U.S. manufacturing expanded in May for the fifth consecutive month, with May's PMI of 54% the strongest print since May 2022 and representing a 1.3-percentage-point improvement over April's 52.7% reading, with gains in new orders and production driving the increase.
All six of the largest manufacturing industries expanded in May, ISM said. New orders grew for a fifth straight month, with the New Orders Index rising to 56.8%, while the Production Index reached 54.3% for its seventh consecutive month of expansion. Wood products was the lone holdout among the 17 industries ISM tracks, with all others recording expansion in May.
Despite the strong headline figure, cost pressures remained acute. The ISM Prices Index registered 82.1% in May — still near its highest level since 2022, even after easing 2.5 percentage points from April. ISM Manufacturing Business Survey Committee Chair Susan Spence said price increases continue to be driven by higher steel and aluminum costs, tariffs on imported goods, and petroleum-based product inflation tied to the Middle East conflict. No commodities were reported down in price in May.

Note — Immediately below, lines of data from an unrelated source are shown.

SrSn4Se3S2 (Immm)

This crystal was derived from SrSn4Se5 (Immm) by replacing 40% of the Se by S in an ordered pattern.

The geometry is from r2SCAN (our DFT code, 500 eV cutoff) under symmetry constraints. Single-point runs followed with the hybrid HSE06 (VASP). Values from PBEsol (our DFT code) and the machine-learned potential PET-OMAD-S follow a separate relaxation.

Computing times, on virtual CPUs of a shared AMD EPYC server
Method | k-points | One run
r2SCAN (our DFT code) | 6×6×6 | 96 s on 1 CPU
PBEsol (our DFT code) | 6×6×6 | 63 s on 1 CPU
HSE06 (VASP) | 3×3×3 | not given
PET-OMAD-S | n/a | under 1 s on 1 CPU
One run is the wall time to compute the 10-atom cell from scratch, at fixed geometry with those k-points, plus any analysis of its bands, orbitals and charges, which differs between methods.

A machine-learned potential finds that this structure, once disturbed, distorts and gains at least 10 meV per atom. The formation energy's elemental references include the S8 molecule.

Orthorhombic, Immm (No. 71), with a = 4.235 Å, b = 6.013 Å, c = 21.240 Å
Se 2d (0, 1/2, 0), 4j (0, 1/2, 0.2004)
S 4j (1/2, 0, 0.1015)
Sr 2a (0, 0, 0)
Sn 4i (0, 0, 0.1965), 4i (0, 0, 0.3982)

Sr has 4 S at 3.02 and 2 Se at 3.01 Å; Sn has 2 S at 2.93 to 3.01 and 4 Se at 2.98 to 3.05 Å.

Property | r2SCAN | HSE06 | PBEsol | PET-OMAD-S
Band gap (eV) | 0.41 | 0.57 | 0.11 | n/a
Formation energy (eV/atom) | −0.798 | n/a | −0.775 | −0.777
Volume per atom (Å³) | 27.04 | n/a | 26.11 | 26.06

In r2SCAN the gap is indirect; the valence edge is mainly Sn s and Se p; the conduction edge is mainly Sn p.

At 0 K, r2SCAN finds it unstable, with imaginary vibration at the zone centre (down to 120i cm⁻¹).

According to Spence, sentiment in panelist comments skewed heavily pessimistic — 69% negative versus 25% positive. References to the Iran war appeared in 42% of all responses, while tariffs came up in 18%. Pricing volatility was identified as a direct operational concern by 57% of respondents. A respondent from the transportation equipment sector quoted in the ISM report warned that the Iran conflict was beginning to hit supply chain costs directly, with oil and related commodities rising sharply in price. A miscellaneous manufacturing respondent described "extreme uncertainty" over price stability and supply continuity tied to the Iran conflict and Strait of Hormuz closure.
At 60.6% for the second consecutive month, the Supplier Deliveries Index sat at a four-year peak, reflecting the ongoing strain that Middle East hostilities have placed on logistics networks across every tracked manufacturing sector.
At 48.6%, the Employment Index edged higher but remained below the 50% expansion threshold for a 32nd straight month, with roughly half of panelists indicating that workforce management — not hiring — continued to define their labor strategy.
The Iran war first appeared as a direct business impact in March ISM data, when panelists cited rising lead times, container delays, and shipping blockages linked to the Strait of Hormuz closure. The Prices Index has climbed nearly 12 percentage points since February, when it stood at 70.5%.
ISM said the May PMI reading corresponds to a 2.2% annualized increase in real GDP.